Answer
The perimeter of the figure is \[285.6\text{ m}\] and the area is\[4456\text{ }{{\text{m}}^{2}}\].
Work Step by Step
The perimeter of any figure is the sum of all the sides that makes up the boundary of the figure. The given figure consists of two semicircles attached on the breadth of the rectangle. The perimeter will be equal to the sum of twice the length of the rectangle and twice the circumference of a semicircle.
Twice the circumference of the semicircle will be equal to circumference of a circle. The circumference of the circle with diameter equal to the breadth of the rectangle\[\left( 40\text{ m} \right)\]is as follows:
\[\begin{align}
& C=\pi d \\
& =40\pi \text{ m}
\end{align}\]
\[\begin{align}
& \text{Perimeter}=C+80+80 \\
& =\left( 40\pi +160 \right)m \\
& =285.6\text{m}
\end{align}\]
The area of the figure will be the sum of the areas of the rectangle and the two semicircles. The areas of two semicircles will be equal to the area of one circle with diameter equal to \[40\text{m}\](radius will be\[20\text{m}\]).

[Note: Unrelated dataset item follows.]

Calculated properties

1. Mg4CdS5 (Cm), neutral S vacancy (site 3 of 5), 30-atom cell, from the pure elements: DFT-PBE formation energy 4.30 eV
2. Na2ClBr (R-3m), (11-20) surface, 4.0 Å film: DFT (LDA) electron affinity 2.37 eV
3. Al4AsP3 (#215): RPBE (remark: doubtful: it includes the strain energy of another functional's geometry) energy of mixing from AlP and AlAs in the F-43m structure 6.939 meV/atom
4. GaAlP2(11-20) slab (#160), 5.8 Å film: HSE06@PBE electron affinity 4.89 eV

Compute the area of the circle as follows:
\[\begin{align}
& {{A}_{1}}=\pi {{r}^{2}} \\
& =\text{400}\pi {{\text{m}}^{2}}
\end{align}\]
The area of the rectangle will be as follows:
\[\begin{align}
& {{A}_{2}}=lb \\
& =80\text{ m}\times 40\text{ m} \\
& =3200\text{ }{{\text{m}}^{2}}
\end{align}\]
The total area will be the sum of these two areas:
\[\begin{align}
& A={{A}_{1}}+{{A}_{2}} \\
& =\left( 400\pi +3200 \right){{m}^{2}} \\
& =4456\text{ }{{\text{m}}^{2}}
\end{align}\]
Hence, the perimeter of the figure is \[285.6\text{m}\] and the area is\[4456{{\text{m}}^{2}}\].